Application of functions and Kleisli arrows

Question

(.) and (<=<) are quite similar:

(.)   ::            (b ->   c) -> (a ->   b) -> (a ->   c)
(<=<) :: Monad m => (b -> m c) -> (a -> m b) -> (a -> m c)

and are available as a method in the Category type class ((->) and Kleisli instances):

(<<<) :: (Category f) => f b c -> f a b -> f a c

($) and (=<<) are also quite similar:

($)   ::            (a ->   b) ->   a ->   b
(=<<) :: Monad m => (a -> m b) -> m a -> m b

Is there a type class that abstracts over these application functions?

Answer 1

Both your examples are arrow mappings of functors (not Functors, but functors in the broader categorical sense), just like fmap is the arrow mapping of a Functor. (=<<), for instance, is the arrow mapping of a functor from Kleisli m to (->) for some monad m. An appropriate generalisation, then, is one that accounts for functors between different categories. Control.Categorical.Functor provides that:

class (Category r, Category t) => Functor f r t | f r -> t, f t -> r where
  fmap :: r a b -> t (f a) (f b)

Armed with that, you would be able to write an instance in the spirit of:

-- `(.)` is plain old Prelude `(.)`, and not the generalised `Category` one.
instance Monad m => Functor m (Kleisli m) (->) where
    fmap = (=<<) . runKleisli

Or, for something you can actually run:

{-# LANGUAGE MultiParamTypeClasses #-}
{-# LANGUAGE FlexibleInstances #-}
{-# LANGUAGE GeneralizedNewtypeDeriving #-}

import Control.Arrow (Kleisli(..))
import qualified Control.Categorical.Functor as F

newtype BindF m a = BindF { runBindF :: m a }
    deriving (Functor, Applicative, Monad, Show)

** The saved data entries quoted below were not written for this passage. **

Output of a DFT surrogate (not calculations)

Tb2In2Ga3 (Cmcm), (100) surface; ML-r²SCAN; workfunction: 4.05 eV
DyRh2Ge2(103) (I4/mmm); ML-r²SCAN; workfunction: 4.34 eV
Sc5Si3/CdS(0001) interface by ML-r²SCAN => specific interface energy γi -1.67 J/m^2
Ti5Ge3/GaSb(100) interface by ML-r²SCAN => specific interface energy γi 0.82 J/m^2
ZrRuSi/InGaAs2(001) interface by ML-r²SCAN => specific interface energy γi 0.58 J/m^2
LaSi on Ge(111) by ML-r²SCAN => specific interface energy γi -0.30 J/m^2
Pd5B2/AlN(0001) interface by ML-r²SCAN => specific interface energy γi 1.87 J/m^2
FeB4 on GaN(10-10) by ML-r²SCAN => specific interface energy γi 2.12 J/m^2
TiNi3 on CdTe(001) by ML-r²SCAN => specific interface energy γi 1.23 J/m^2
La3In/GaN(000-1) interface by ML-r²SCAN => specific interface energy γi -0.54 J/m^2
NiSc3/ZnO(0001) interface by ML-r²SCAN => specific interface energy γi -6.66 J/m^2
Ho on ZnS(110) by ML-r²SCAN => specific interface energy γi -4.30 J/m^2
Ca5Ag3/AlGaN2(0001) interface by ML-r²SCAN => specific interface energy γi 0.72 J/m^2
LaRu2/InP(100) interface by ML-r²SCAN => specific interface energy γi -1.76 J/m^2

# Surrogate-model predictions for real and hypothetical materials (not simulated directly)

We ran ML-hybrid DFT (HSE06) on Sr₂SeO₄ (P2₁, #4) and found that its high-frequency dielectric constant is 3.0.
We ran ML-PBEsol+U on AlF₃ (R3̄c, #167) and found that its high-frequency dielectric constant is 2.0.
We ran ML-DFT (r2SCAN) on Mg₄TeSe₂S (P4̄m2, #115) and found that its optical dielectric constant calculated with r2SCAN is 4.4.
We ran ML-HSEsol on Al₄GeTe₄ (I4̄, #82) and found that its high-frequency dielectric constant is 8.
We ran ML-hybrid DFT (HSE06) on ordered Cs₀.₅K₁.₅O (P3̄m1, #164) and found that its high-frequency dielectric constant is 3.1.
When La₂Fe₂S₅ (Cmc2₁, #36) is calculated with ML-r²SCAN and PBEsol+U, the high-frequency dielectric constant is 11.
We ran ML-HSE06, on the structure from r²SCAN+rVV10 on CaSiTe₂ (C2/c, #15) and found that its HSE06 electronic dielectric constant is 9.
When SrLaGa₃OS₆ (P2₁, #4) is calculated with ML-hybrid DFT (HSE06), the high-frequency dielectric constant is 4.8.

# Learned estimates of DFT results for possibly hypothetical materials (not simulated directly)

We ran ML-DFT (r2SCAN) on SrMgZn₂Ge₂ [P3̄m1] and found that its free-carrier plasma frequency is 2.38 eV.
When LiRhBi₂ [I2₁2₁2₁] is calculated with ML-DFT (r2SCAN), the free-carrier plasma frequency is 2.53 eV.
When Dy₂Rh₃Si [R3̄m] is calculated with ML-r²SCAN, from the Fermi surface, the average plasma frequency is 4.55 eV.
We ran ML-DFT (r2SCAN) on CaMg₄ScAl₅Ga₅ [P4̄m2] and found that its free-carrier plasma frequency is 4.42 eV.
We ran ML-DFT (r2SCAN) on LaCaSiGa [F-43m] and found that its free-carrier plasma frequency is 4.40 eV.
When MgGa₅PtRh₂Pb [P4/mmm] is calculated with ML-DFT (r2SCAN), the free-carrier plasma frequency is 5.22 eV.
When La9GaAg8Au [P4mm] is calculated with ML-DFT (r2SCAN), the free-carrier plasma frequency is 3.41 eV.
We ran ML-DFT (r2SCAN) on V₆BP₂ [C2/m] and found that its free-carrier plasma frequency is 3.39 eV.
We ran ML-DFT (r2SCAN) on Zr₂NiSi₃ [Fmmm] and found that its free-carrier plasma frequency is 2.25 eV.
When Rh₂ZnIn [Fm3̄m] is calculated with ML-DFT (r2SCAN), the free-carrier plasma frequency is 5.76 eV.
When Tc₃NiMo₆Pd₂ [C2/m] is calculated with ML-DFT (r2SCAN), the free-carrier plasma frequency is 3.96 eV.
We ran ML-DFT (r2SCAN) on W₃Cr₃B₄ [Amm2] and found that its free-carrier plasma frequency is 3.15 eV.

Estimates, from a fitted model

Columns: ML-estimated α_L [ppm/°C]; ML-estimated melting point [kelvins]; ML-estimated volume per atom [Å³]
NiSb2H12 | 25.8 318 11.9
tetragonal WSiS4 (I4_1/amd, no. 141) | 9.0 1385 20
MgSnO3 | 8.0 2241 11.1
AgBi5Se8 | 15.5 985 28
Pt0.87Rh0.13 | 9.1 1852 14.9
SnGa | 15.3 395 25
Zr0.75Ti0.25C0.87 | 7.2 3247 12.9
Mn1.88Rh0.12N0.636C0.204 | 14.4 1518 10.9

Estimates, from a fitted model

# ML-estimated band gap energy [eV]; ML-estimated Young's modulus [GPa]
Al<sub>0.9</sub>In<sub>0.1</sub>N is 5.0 290
orthorhombic KRbGa<sub>2</sub>Se<sub>4</sub> (Cmcm, No. 63) is 2.6 31
Tl<sub>6</sub>Cd<sub>9</sub>Ni<sub>2</sub>Te<sub>12</sub>Se<sub>2</sub> is 0.8 33
NaCdSb is 0.50 34
K<sub>0.5</sub>Rb<sub>2</sub>VAg<sub>0.5</sub>S<sub>4</sub> is 1.8 23
Ag<sub>2</sub>Ga<sub>2</sub>GeSe<sub>6</sub> is 2.0 49
K<sub>3</sub>Y<sub>3</sub>ZnSnS<sub>9</sub> is 2.7 51
Ba<sub>12</sub>Al<sub>4</sub>Si<sub>2</sub>Bi<sub>2</sub>Se<sub>25</sub> is 2.0 47
LiBeSi<sub>3</sub>HO<sub>8</sub> is 8.1 120
Ag<sub>5</sub>GaSe<sub>4</sub> is 1.0 39
K7FeTe2Pd3O14 is 1.5 76
AgInSe4Si is 2.2 45
NaH<sub>4</sub>C<sub>4</sub>SO<sub>6</sub>F<sub>3</sub> is 4.2 21
Ho<sub>2</sub>CdPdSe<sub>5</sub> is 1.2 60
tetragonal Ca<sub>2</sub>ZnS<sub>2</sub>F<sub>2</sub> (I4/mmm, No. 139) is 3.8 100
Cs2ZrCl5.82I0.18 is 4.3 18
KAsH<sub>2</sub>O<sub>3</sub> is 5.2 30
cubic HgAu<sub>2</sub>Se<sub>4</sub> (Fd-3m, No. 227) is 0.79 37
Sr<sub>3</sub>N<sub>0.92</sub>O<sub>0.06</sub>Sb<sub>0.99</sub>V<sub>0.01</sub> is 1.1 90
LiTi5CrO12 is 2.2 190
Cu<sub>2</sub>GeSe<sub>0.8</sub>S<sub>2.2</sub> is 1.5 78
monoclinic LaBr<sub>5</sub>O<sub>14</sub> (C2, No. 5) is 4.8 38
TbH<sub>3</sub> is 2.5 130
PrFeS3 is 0.69 90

instance Monad m => F.Functor (BindF m) (Kleisli (BindF m)) (->) where
    fmap = (=<<) . runKleisli

GHCi> F.fmap (Kleisli (BindF . replicate 2)) (BindF [1,2,3])
BindF {runBindF = [1,1,2,2,3,3]}

A similar instance might be written, for instance, for (<*>), in terms of the Static category. As for ($), it is the arrow mapping of the identity functor in (->), and so it is merely fmap for Identity sans the Identity wrapper (cf. Daniel Wagner's comment to the question).

Answer 2

As Daniel's comment says, (=<<) already encompasses ($). There is already a newtype (similar to how there is a Kleisli newtype for a -> m b for Category) for a called Identity, which has a Monad instance such that

f $ x

corresponds to

Identity . f =<< Identity x

---

While there are subcomponents that are reused in (.) and (<=<) (namely a -> b in the former and a -> m b in the latter) which can be abstracted out to a typeclass for a type constructor a :: * -> * -> * (which turns out to be Category), the largest such subcomponent in ($) and (=<<) is just a in the former and m a in the latter.